Lecture 4: R and Quarto

Nick Huntington-Klein

25 February, 2023

Tech!

  • As we go through the course, we’re going to need to kep data visualization and communication principles close at hand
  • But it’s also unavoidable that actually using them will require some technical skill on our part
  • In this class we’ll be using R
  • Specifically, the tidyverse set of packages, and Quarto
  • I don’t expect you to become R experts. You’re not learning R so much as learning dplyr and ggplot2 and some extra details

R

  • Why R instead of Python?
  • It’s good to know more than one language (nothing ever lasts!)
  • ggplot2 is a top-tier visualization package and makes it much easier to implement our principles
  • Data-cleaning is a bit more intuitive than in pandas (and faster too if you’re using data.table but we aren’t)
  • Python > R in designing software for production, or in some machine learning apps.
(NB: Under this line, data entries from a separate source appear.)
Relaxed surfaces of Rb4Ge19Ga4 (P-43n)

Miller indices refer to the conventional cell with roughly a = 10.8 Å. A slab's termination, or an adsorbate's site, needn't be the most stable one. Unless it was free, the lattice is the bulk crystal's, which may come from another functional.

A (111) slab (16 Ga, 76 Ge and 16 Rb atoms), relaxed in r2SCAN with the first 45 atoms held:
108
Lattice="15.2925 0 0 7.6463 13.2437 0 0 0 29.0847" pbc="T T F"
Ge 2.837 1.638 12.583
Ge 12.455 1.638 12.583
Ge 14.393 3.226 12.58
Ge 7.646 9.968 12.583
Ge 20.594 10.852 12.58
Ge 10.89 12.409 12.58
Ge 13.381 5.518 12.985
Rb 17.204 5.518 12.985
Rb 11.469 8.829 12.985
Ge 19.116 8.829 12.985
Ge 13.381 12.14 12.985
Rb 17.204 12.14 12.985
Ge 6.727 1.2 13.374
Ga 4.816 2.78 13.391
Ga 10.477 2.78 13.391
Ge 10.89 5.226 13.374
Ge 5.322 6.818 13.374
Ga 7.646 7.683 13.391
Ge 16.192 2.165 14.081
Ge 9.072 11.383 14.081
Ge 20.614 12.94 14.081
Ge 15.293 8.829 14.193
Rb 7.646 4.415 14.546
Ga 0 0 14.892
Ge 14.373 6.653 15.028
Ge 17.637 9.121 15.028
Ge 13.867 10.713 15.028
Ge 7.646 1.139 15.705
Ge 9.991 2.023 15.702
Ge 4.403 3.58 15.702
Ge 4.809 6.053 15.705
Ge 10.483 6.053 15.705
Ge 8.545 7.641 15.702
Rb 3.823 0 16.107
Ge 11.469 0 16.107
Ge 1.912 3.311 16.107
Rb 13.381 3.311 16.107
Rb 5.735 9.933 16.107
Ge 9.558 9.933 16.107
Ge 16.212 5.615 16.496
Ga 12.462 7.195 16.512
Ga 18.123 7.195 16.512
Ge 12.049 9.64 16.496
Ge 17.617 11.232 16.496
Ga 15.293 12.098 16.512
Ge 0 0 8.43
Ge 2.425 0.463 8.551
Ge 13.679 1.868 8.551
Ge 6.835 10.912 8.551
Ge 17.63 6.445 9.543
Ge 12.059 7.997 9.543
Ge 16.189 12.046 9.543
Rb 5.738 1.25 9.584
Rb 11.341 4.344 9.584
Rb 5.86 7.649 9.584
Ge 15.452 5.503 9.816
Ge 12.332 10.354 9.816
Ge 18.093 10.631 9.816
Ga 15.162 3.102 10.131
Ga 20.318 11.58 10.131
Ga 10.398 11.806 10.131
Ge 12.15 0.771 10.236
Ge 9.632 0.877 10.182
Ge 2.239 2.336 10.236
Ge 3.589 4.464 10.182
Ge 9.717 7.904 10.182
Ge 8.55 10.136 10.236
Ge 7.646 4.415 10.698
Ge 13.882 6.971 10.969
Ge 17.607 8.536 10.969
Ge 14.389 10.98 10.969
Rb 0 0 11.591
Ga 15.293 8.829 11.746
Ge 8.51 2.296 11.902
Ge 5.379 4.726 11.902
Ge 9.049 6.222 11.902
Ge 6.164 2.515 17.224
Ge 10.033 4.081 17.224
Ge 6.742 6.648 17.224
Ge 0 0 17.331
Rb 15.293 8.829 17.565
Ga 7.646 4.415 17.92
Ge 12.96 0.326 18.149
Ge 1.448 1.858 18.149
Ge 8.531 11.061 18.149
Ge 15.419 5.7 18.928
Ge 13.054 6.517 18.853
Ge 18.414 8.046 18.853
Ge 12.519 10.284 18.928
Ge 17.939 10.504 18.928
Ge 14.41 11.924 18.853
Ge 5.519 0.877 18.998
Ge 11.774 4.341 18.998
Ge 5.646 8.025 18.998
Ga 15.095 3.325 19.268
Ga 20.158 11.41 19.268
Ga 10.624 11.752 19.268
Rb 9.438 1.11 19.37
Rb 3.888 4.515 19.37
Rb 9.612 7.619 19.37
Ge 3.213 0.904 19.736
Ge 12.903 2.33 19.736
Ge 6.823 10.009 19.736
Ge 16.917 6.917 20.546
Ge 12.825 8.378 20.546
Ge 16.136 11.192 20.546
Ga 15.293 8.829 20.749
Rb 0 0 21.131

A (310) slab (24 Ga, 114 Ge and 24 Rb atoms), relaxed in r2SCAN with the first 68 atoms held:
162
Lattice="10.8135 0 0 0 34.1951 0 0 0 27.8683" pbc="T T F"
Ge 2.105 11.483 11.831
Ge 8.708 11.474 11.804
Ge 6.692 21.548 11.941
Ge 4.121 21.574 11.932
Ge 5.393 6.72 12.049
Ge 0.014 17.273 12.106
Rb 5.407 10.259 12.224
Rb 0 27.356 12.224
Ge 0.014 3.244 12.343
Ge 5.393 13.797 12.4
Ge 4.121 33.138 12.517
Ge 6.692 33.165 12.508
Ge 2.105 9.034 12.618
Ge 8.708 9.043 12.644
Ge 10.799 14.834 12.919
Ge 3.401 1.269 13.106
Ga 7.408 1.266 13.112
Ge 0 7.694 13.079
Ge 5.407 16.243 13.079
Ga 2.002 18.363 13.112
Ge 8.807 18.366 13.106
Rb 5.407 24.791 13.079
Rb 0 33.34 13.079
Ge 1.286 24.229 13.282
Ge 9.528 24.22 13.255
Ge 5.421 2.725 13.38
Ge 3.301 27.749 13.449
Ge 7.512 27.776 13.44
Ga 3.405 12.79 13.49
Ge 7.413 12.796 13.493
Ge 2.006 29.894 13.493
Ga 8.812 29.888 13.49
Rb 2.703 5.129 13.934
Rb 8.11 5.129 13.934
Ge 2.703 22.227 13.934
Ge 8.11 22.227 13.934
Ge 2.006 14.56 14.375
Ga 8.812 14.566 14.378
Ge 3.301 16.704 14.42
Ge 7.512 16.678 14.429
Ga 3.405 31.663 14.378
Ge 7.413 31.658 14.375
Ge 5.421 7.533 14.488
Ge 1.286 20.225 14.587
Ge 9.528 20.234 14.613
Ge 0 2.565 14.789
Ge 3.401 8.99 14.762
Ga 7.408 8.993 14.756
Rb 0 11.113 14.789
Rb 5.407 19.662 14.789
Ga 2.002 26.09 14.756
Ge 8.807 26.087 14.762
Ge 5.407 28.211 14.789
Ge 10.799 29.62 14.95
Ge 8.708 1.215 15.224
Ge 2.105 1.224 15.251
Ge 4.121 11.316 15.352
Ge 6.692 11.289 15.361
Ge 0.014 7.015 15.525
Ge 5.393 30.657 15.468
Rb 5.407 0 15.644
Rb 0 17.098 15.644
Ge 5.393 3.538 15.82
Ge 0.014 27.18 15.763
Ge 4.121 22.879 15.936
Ge 6.692 22.906 15.927
Ge 2.105 32.971 16.037
Ge 8.708 32.98 16.064
Rb 10.696 31.436 8.022
Ge 10.804 27.568 8.309
Rb 0.033 3.34 8.526
Ge 5.468 24.03 8.535
Ge 4.224 9.268 9.131
Ge 6.637 9.341 9.106
Ge 10.801 25.471 9.532
Rb 5.344 0.797 9.646
Ge 8.818 28.627 9.563
Ge 7.386 3.658 9.751
Ge 3.734 11.545 9.847
Ge 5.36 13.46 9.824
Ga 1.797 28.449 9.771
Ga 7.082 11.659 9.862
Ge 5.49 26.148 9.897
Ge 1.188 0.154 10.074
Ge 3.393 3.782 10.061
Ge 9.607 0.151 10.219
Ga 3.755 23.32 10.153
Ge 7.145 23.262 10.179
Ga 8.553 5.699 10.381
Rb 2.523 15.381 10.428
Ge 2.736 32.423 10.395
Ge 8.049 32.422 10.403
Ge 2.185 5.745 10.504
Rb 8.207 15.378 10.52
Ge 5.352 17.583 10.845
Ga 3.393 7.778 10.929
Ge 7.399 7.794 10.914
Ge 1.955 24.822 10.92
Ga 8.863 24.793 10.929
Ge 3.399 26.888 11.041
Ge 7.567 26.944 11.03
Ge 10.812 12.839 11.168
Rb 5.438 29.997 11.176
Ge 1.284 30.508 11.179
Ge 9.533 30.464 11.178
Ga 1.995 2.159 11.296
Ge 8.774 2.239 11.305
Rb 0.022 21.203 11.274
Ge 5.495 4.289 11.363
Ge 10.776 5.661 11.541
Ga 7.055 19.128 11.582
Ge 3.729 19.179 11.631
Rb 10.804 22.977 16.219
Ge 10.798 4.587 16.35
Ge 5.557 5.955 16.466
Ge 3.537 25.243 16.484
Ga 7.226 25.287 16.494
Ge 8.767 7.991 16.558
Ga 1.952 8.134 16.58
Ge 10.803 31.637 16.617
Ge 1.28 13.944 16.709
Ge 9.515 13.932 16.696
Rb 5.415 14.453 16.738
Ge 7.531 17.506 16.833
Ge 3.302 17.506 16.865
Ga 8.843 19.638 16.938
Ge 1.976 19.656 16.943
Ga 3.444 2.433 16.965
Ge 7.396 2.473 16.98
Ge 5.363 26.877 16.964
Ge 3.254 6.232 17.32
Ge 2.656 11.974 17.383
Ga 8.576 4.569 17.501
Ge 8.031 11.992 17.47
Rb 8.173 29.083 17.505
Ge 9.571 10.074 17.622
Rb 2.604 29.158 17.571
Ge 2.03 4.276 17.69
Ge 1.17 10.084 17.826
Ge 7.47 21.451 17.802
Ga 3.293 21.502 17.854
Ge 5.468 31.39 17.889
Ge 7.388 6.59 18.136
Ge 9.027 15.95 18.13
Ga 1.721 15.975 18.105
Ge 5.428 18.016 18.059
Ge 3.588 32.898 18.099
Ga 7.178 33.216 18.142
Rb 5.256 9.365 18.21
Ge 0.005 26.416 18.199
Ge 5.372 20.358 18.33
Ge 1.863 24.882 18.278
Ge 8.918 24.927 18.282
Ge 10.796 19.323 18.419
Ge 4.574 0.907 18.6
Ge 6.947 1.245 19.214
Ge 0.029 21.621 19.425
Ge 10.773 17.017 19.506
Ge 8.759 22.82 19.462
Rb 5.416 24.105 19.528
Ge 2.096 22.843 19.568
Rb 10.699 13 19.887

A (221) slab (24 Ga, 114 Ge and 24 Rb atoms), relaxed in r2SCAN with the first 65 atoms held:
162
Lattice="15.2925 0 0 7.6463 22.9388 0 0 0 27.8879" pbc="T T F"
Ge 6.747 3.419 11.828
Ge 7.646 15.004 11.798
Ge 22.04 20.647 11.759
Ge 7.646 9.249 11.855
Ge 3.243 5.559 12.048
Ge 6.221 11.289 12.145
Ge 4.809 1.891 12.263
Ge 10.483 1.891 12.263
Ge 9.971 18.272 12.43
Ge 11.469 14.018 12.495
Rb 19.116 14.018 12.495
Ge 9.991 9.758 12.578
Ga 2.831 3.21 12.729
Ga 12.462 3.21 12.729
Ge 6.221 16.773 12.854
Ge 18.536 22.45 12.933
Ge 14.373 1.685 13.143
Ga 7.646 18.785 13.128
Ga 7.646 13.026 13.197
Ge 6.727 7.382 13.25
Rb 15.293 5.098 13.396
Rb 13.381 10.832 13.396
Ge 17.204 10.832 13.396
Ge 9.971 12.189 13.417
Ge 12.948 20.952 13.357
Rb 9.558 22.302 13.396
Ge 21.027 22.302 13.396
Ge 8.545 2.806 13.561
Ge 16.192 8.516 13.63
Ge 15.293 20.102 13.6
Ge 15.293 14.347 13.657
Ge 4.403 10.657 13.85
Ge 16.718 16.387 13.947
Ge 2.837 6.989 14.065
Ge 12.455 6.989 14.065
Ge 5.322 0.431 14.233
Ge 11.469 19.116 14.297
Rb 19.116 19.116 14.297
Ge 12.948 14.855 14.381
Ga 4.816 8.308 14.531
Ga 10.477 8.308 14.531
Ge 12.049 4.609 14.735
Ge 16.718 21.871 14.656
Ga 7.646 0.944 14.93
Ge 8.565 6.783 14.946
Ga 15.293 18.123 14.999
Ge 16.212 12.48 15.052
Ge 2.344 3.111 15.159
Rb 5.735 4.46 15.198
Ge 9.558 4.46 15.198
Rb 7.646 10.195 15.198
Ge 5.735 15.93 15.198
Rb 9.558 15.93 15.198
Ge 12.968 17.286 15.219
Ge 15.293 2.26 15.402
Ge 14.393 7.904 15.363
Ge 6.747 13.614 15.432
Ge 7.646 19.444 15.459
Ge 18.536 15.754 15.652
Ge 21.514 21.485 15.75
Ge 4.809 12.086 15.867
Ge 10.483 12.086 15.867
Ge 2.324 5.528 16.035
Ge 3.823 1.274 16.099
Rb 11.469 1.274 16.099
Ge 7.39 4.818 7.672
Ge 6.301 10.746 8.008
Ge 18.07 14.726 8.398
Ge 9.567 5.631 8.534
Ge 15.227 21.978 8.597
Rb 3.842 3.802 8.739
Ge 6.192 1.002 8.764
Ge 11.395 3.97 8.824
Ge 9.643 8.006 8.997
Ge 17.472 22.689 9.129
Rb 7.861 17.788 9.2
Ga 7.571 2.995 9.444
Ge 6.896 6.514 9.397
Ga 7.361 8.994 9.399
Ge 6.952 14.261 9.437
Rb 9.621 12.009 9.52
Ga 20.16 15.536 9.51
Ge 14.455 19.8 9.474
Ge 1.841 0.699 9.591
Rb 13.344 0.721 9.572
Ge 18.337 12.635 9.596
Ge 9.913 2.167 9.823
Ge 15.272 9.915 9.761
Ge 5.512 12.147 9.907
Ge 13.086 10.788 10.211
Ge 16.578 15.257 10.205
Ge 4.325 0.408 10.269
Ge 15.315 4.27 10.297
Ge 16.797 6.176 10.281
Ge 20.244 19.741 10.274
Ge 12.773 13.289 10.396
Ge 8.681 21.419 10.376
Rb 3.728 8.905 10.499
Ge 11.411 8.883 10.65
Ge 12.883 4.723 10.731
Ge 10.45 19.907 10.67
Ga 12.648 20.973 10.8
Ga 18.209 21.023 10.871
Ge 16.519 11.643 11.048
Ge 19.763 17.439 11.137
Ga 15.282 7.958 11.299
Ga 15.06 13.631 11.293
Rb 13.361 17.064 11.282
Ge 16.231 19.537 11.292
Ge 0.912 2.21 11.44
Ge 5.836 5.736 11.626
Ge 12.968 7.108 11.574
Ge 9.964 15.862 11.621
Ge 17.287 17.215 11.61
Rb 7.63 0.008 11.787
Rb 9.706 5.678 11.923
Ga 18.174 13.424 16
Ge 9.971 20.021 16.172
Ga 12.446 13.431 16.356
Ge 13.783 3.97 16.491
Ga 15.25 5.947 16.609
Ge 10.787 9.725 16.57
Ge 13.302 9.754 16.625
Ge 14.366 11.874 16.696
Ga 0.105 0.209 16.775
Ge 6.808 17.549 16.826
Ge 5.382 8.318 16.993
Ge 16.646 18.751 16.953
Ge 17.346 21.16 17.016
Rb 17.21 9.478 17.133
Ge 8.512 13.014 17.168
Rb 13.499 20.917 17.227
Ge 7.809 1.514 17.332
Ge 7.749 7.503 17.278
Ge 10.091 22.366 17.278
Ge 9.138 3.608 17.582
Rb 15.28 15.2 17.649
Ge 19.791 20.982 17.586
Ge 5.491 2.259 17.705
Ge 4.053 6.243 17.682
Ga 20.067 18.55 17.715
Ge 18.154 17.084 17.805
Ge 12.626 17.409 17.794
Ge 11.734 15.149 17.948
Ga 10.288 18.135 17.865
Ge 5.09 10.653 18.024
Rb 11.561 6.522 18.056
Ga 7.483 5.278 18.263
Ga 7.567 10.904 18.266
Ge 9.416 14.935 18.43
Ge 9.273 9.1 18.539
Ge 13.852 0.767 18.662
Ge 13.057 3.041 18.674
Rb 1.721 2.955 18.775
Ge 5.261 4.448 18.798
Rb 5.554 14.538 18.764
Ge 16.263 22.6 18.804
Ge 8.255 17.055 18.88
Rb 7.853 20.487 19.395
Ga 10.662 0.929 19.519
Ge 10.767 3.404 19.559
Ge 20.083 22.137 19.859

But we aren’t doing those!

R - The Basics

  • Let’s switch over to an RStudio walkthrough. We’ll cover:
  • Getting set up
  • The RStudio window
  • Using basic R elements
  • I’ll also show you how to set up the swirl package so you can do some walkthroughs on your own

Loading in data

  • For the most part the tidyverse package will cover all our needs
  • For loading in (and saving) data, I strongly suggest the use of the rio package
  • This package is new, so you won’t find it on a lot of Google searches for “R load CSV file”
  • But it’s super easy. Doesn’t even matter what file format it is. import('filename.csv') or .Rdata or .xlsx etc. all work immediately. import_list() can import all the sheets of an Excel workbook, or a bunch of files, all at once

My Promise

  • There are many ways to do anything in R
  • But if I’ve shown it in class, almost certainly the way I’m showing it is the easiest, especially in the context of this class, as I’ve chosen stuff that makes sense for us specifically
  • Don’t make yourself work too hard! If you’re trying to figure something out, ask “did we cover this in class?” If so, go back to this material - it will probably be less work than whatever Google solution you find
  • Like, seriously. The number of times students spend hours and hours trying to stitch together a solution from dozens of StackExchange answers, when it’s something I’ve given a one-line solution to in class, is a lot

Quarto

  • Quarto is a text and code processing system
  • Text and code in -> Formatted output out (HTML, Word, PDF, slides, books, etc.)
  • These slides are made in Quarto. I write books and papers in it too.

Markdown

  • Markdown is a “markup language” like HTML or LaTeX. All your formatting goes in as raw text, and then you run it through an interpreter to get output
  • Markdown is super super simple
  • Let’s walk through the Markdown cheatsheet
  • Note HTML code also works!

Markdown

  • Why Markdown instead of, like, Word? or JuPyteR?
  • Can be automated. Includes code and output directly in the document, including for in-line numbers
  • Much easier to share via something like, e.g., GitHub
  • Output is in standard formats like Word or HTML so they don’t need any sort of setup to see it

The YAML

  • The YAML is the set of text at the top of a Quarto that tells it how to interpret all that text. Here’s an example YAML:
---
title: "Untitled"
format: 
  html:
    embed-resources: true
    toc: true
editor: visual
---

Code Chunks

  • Include code in-line (fantastic for memos) with `r mean(1:3)` which makes 2
  • Start a new code chunk with a forward slash, /. Let’s take a look at an example Quarto doc
  • Code goes inside the chunks, writing goes outside
  • Note: want a data frame to nicely format as a table? use knitr::kable().

Code Chunks

  • Common options to set in each code chunk, or altogether in the YAML:
  • echo: Show code or not?
  • eval: Evaluate the code inside or not?
  • warning and message: Show warnings and messages from the code?
  • include: Include any output at all or not?

Common Mistakes

  • Let’s take a look at the Common Errors and Mistakes Cheatsheet
  • Common Quarto mistakes: forgetting the be sure that all the code you need to run from fresh are in the Quarto, including install.packages() (don’t do it!), working directory issues, using the “Import Data” wizard

Let’s do it

  • Make a new Quarto HTML document
  • YAML: Turn the toc on, title it and add your name
  • Make one big section and title it (#) and two small (##)
  • In the setup chunk, load the tidyverse and load data(storms)
  • Write some text in the first small one, including a link to something
  • In the second, add a code chunk that does a summary() of storms
  • Then, some more text, with an in-line text to get the mean of storms$wind.
  • Bonus: load the scales package and use number() to format the in-line text.